::: Provided text :::

Guenadi N Jilevski's Oracle BLOG

Oracle RAC, DG, EBS, DR and HA DBA BLOG

Cache fusion impact on Oracle 11g RAC performance – statistics and wait events

Cache fusion impact on Oracle 11g RAC performance – statistics and wait events

Basically CR block request time and current block request time are what we are looking at.

CR block request time is the time it takes to build the CR block  in an  instance that owns the appropriate image and the time to flush it, we have to write to  disk , and  how long it takes to send it across the interconnect.

Current block request time is how long it takes to pin the image in an instance that owns the block image and time it takes to flush it and send it across, because we cannot send it while some is changing that block at the same time. That is why we need to pin the block in exclusive mode then flush it and send it over the interconnect.

The statistics come from v$sysstat. Always query v$sysstat for the statistics or gv$sysstat

Other latencies comes from v$ges_statistics or GV$ges_statistics view.

:::

List every distinct name containing a dollar sign that appears in the blog post on cache fusion and Oracle 11g RAC performance.

::: Information given :::

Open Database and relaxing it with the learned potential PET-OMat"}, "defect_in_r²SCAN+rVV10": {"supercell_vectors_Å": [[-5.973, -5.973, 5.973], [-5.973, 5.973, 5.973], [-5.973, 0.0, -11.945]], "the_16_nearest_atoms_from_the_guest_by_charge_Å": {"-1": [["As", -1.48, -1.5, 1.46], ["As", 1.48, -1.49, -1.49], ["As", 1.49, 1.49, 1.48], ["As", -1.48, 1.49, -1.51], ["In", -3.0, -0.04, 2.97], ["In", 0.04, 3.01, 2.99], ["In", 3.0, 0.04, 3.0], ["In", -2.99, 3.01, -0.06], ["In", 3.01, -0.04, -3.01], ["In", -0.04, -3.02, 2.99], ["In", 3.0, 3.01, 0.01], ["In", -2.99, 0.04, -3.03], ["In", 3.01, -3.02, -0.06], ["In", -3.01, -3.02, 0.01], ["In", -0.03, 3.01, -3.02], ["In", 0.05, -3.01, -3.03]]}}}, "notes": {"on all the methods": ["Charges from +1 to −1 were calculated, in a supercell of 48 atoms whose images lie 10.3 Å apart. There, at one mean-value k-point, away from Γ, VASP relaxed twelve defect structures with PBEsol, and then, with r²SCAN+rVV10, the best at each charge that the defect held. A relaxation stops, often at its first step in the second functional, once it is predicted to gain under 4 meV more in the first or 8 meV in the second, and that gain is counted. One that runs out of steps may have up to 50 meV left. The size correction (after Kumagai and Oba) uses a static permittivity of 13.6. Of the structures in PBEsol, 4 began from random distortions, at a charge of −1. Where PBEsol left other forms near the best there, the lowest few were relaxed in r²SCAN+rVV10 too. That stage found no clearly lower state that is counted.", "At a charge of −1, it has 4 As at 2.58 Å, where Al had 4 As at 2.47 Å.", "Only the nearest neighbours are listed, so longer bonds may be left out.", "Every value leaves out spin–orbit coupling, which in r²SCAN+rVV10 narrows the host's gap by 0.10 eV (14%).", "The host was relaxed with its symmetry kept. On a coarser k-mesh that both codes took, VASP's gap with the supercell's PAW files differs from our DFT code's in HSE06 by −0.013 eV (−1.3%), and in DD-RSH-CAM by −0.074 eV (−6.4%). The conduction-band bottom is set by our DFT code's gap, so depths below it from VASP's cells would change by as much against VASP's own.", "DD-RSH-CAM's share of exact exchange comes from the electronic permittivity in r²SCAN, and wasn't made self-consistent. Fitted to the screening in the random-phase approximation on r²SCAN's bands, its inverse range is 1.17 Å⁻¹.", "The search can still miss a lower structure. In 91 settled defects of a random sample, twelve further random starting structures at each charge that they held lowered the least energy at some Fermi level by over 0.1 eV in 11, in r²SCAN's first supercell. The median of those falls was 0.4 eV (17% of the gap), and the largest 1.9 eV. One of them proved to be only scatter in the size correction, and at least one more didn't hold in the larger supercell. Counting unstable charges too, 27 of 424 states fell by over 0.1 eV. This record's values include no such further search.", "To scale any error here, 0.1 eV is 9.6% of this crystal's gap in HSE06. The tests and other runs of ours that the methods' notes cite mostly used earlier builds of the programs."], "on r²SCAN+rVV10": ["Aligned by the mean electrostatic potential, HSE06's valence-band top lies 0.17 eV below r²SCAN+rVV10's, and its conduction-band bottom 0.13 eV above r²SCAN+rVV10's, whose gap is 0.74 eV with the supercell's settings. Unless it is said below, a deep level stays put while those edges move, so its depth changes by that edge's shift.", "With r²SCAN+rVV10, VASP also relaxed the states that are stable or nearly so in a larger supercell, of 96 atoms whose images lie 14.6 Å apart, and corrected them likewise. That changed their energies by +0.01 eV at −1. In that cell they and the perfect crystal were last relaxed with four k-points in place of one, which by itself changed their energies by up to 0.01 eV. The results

:::
::: Information given :::

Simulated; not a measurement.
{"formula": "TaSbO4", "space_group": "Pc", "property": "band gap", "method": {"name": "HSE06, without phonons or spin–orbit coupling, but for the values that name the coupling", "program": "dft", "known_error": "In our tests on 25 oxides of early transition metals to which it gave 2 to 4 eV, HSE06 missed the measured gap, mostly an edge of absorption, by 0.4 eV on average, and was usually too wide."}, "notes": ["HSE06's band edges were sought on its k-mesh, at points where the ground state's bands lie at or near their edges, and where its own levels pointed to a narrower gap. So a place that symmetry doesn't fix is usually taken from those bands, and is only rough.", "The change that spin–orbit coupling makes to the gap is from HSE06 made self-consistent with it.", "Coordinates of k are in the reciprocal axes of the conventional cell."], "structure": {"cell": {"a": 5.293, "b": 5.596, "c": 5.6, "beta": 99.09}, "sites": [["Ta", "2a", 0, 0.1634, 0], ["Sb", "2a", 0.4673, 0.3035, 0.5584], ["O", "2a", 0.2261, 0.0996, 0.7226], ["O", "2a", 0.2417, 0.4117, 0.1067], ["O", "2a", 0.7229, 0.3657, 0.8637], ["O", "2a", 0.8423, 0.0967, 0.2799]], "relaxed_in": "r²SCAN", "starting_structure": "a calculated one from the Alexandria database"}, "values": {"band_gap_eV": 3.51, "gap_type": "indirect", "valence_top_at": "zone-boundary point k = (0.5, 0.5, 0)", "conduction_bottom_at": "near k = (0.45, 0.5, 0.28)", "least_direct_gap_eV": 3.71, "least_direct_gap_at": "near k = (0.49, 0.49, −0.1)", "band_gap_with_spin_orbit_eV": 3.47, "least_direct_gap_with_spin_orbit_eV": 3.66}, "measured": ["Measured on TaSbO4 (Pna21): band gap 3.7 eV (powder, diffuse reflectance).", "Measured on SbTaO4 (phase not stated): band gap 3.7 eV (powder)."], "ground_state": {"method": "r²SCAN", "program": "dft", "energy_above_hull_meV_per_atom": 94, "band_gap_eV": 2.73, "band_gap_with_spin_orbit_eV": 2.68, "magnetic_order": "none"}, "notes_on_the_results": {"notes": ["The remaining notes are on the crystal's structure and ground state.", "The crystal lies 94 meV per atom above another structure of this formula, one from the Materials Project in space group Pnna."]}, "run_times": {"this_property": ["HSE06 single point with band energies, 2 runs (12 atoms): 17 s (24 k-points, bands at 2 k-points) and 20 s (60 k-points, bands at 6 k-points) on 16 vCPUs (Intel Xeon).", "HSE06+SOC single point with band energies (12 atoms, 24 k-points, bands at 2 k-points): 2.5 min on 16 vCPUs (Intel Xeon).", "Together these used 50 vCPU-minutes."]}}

:::

__Response area__:
- v$sysstat
- gv$sysstat
- v$ges_statistics
- GV$ges_statistics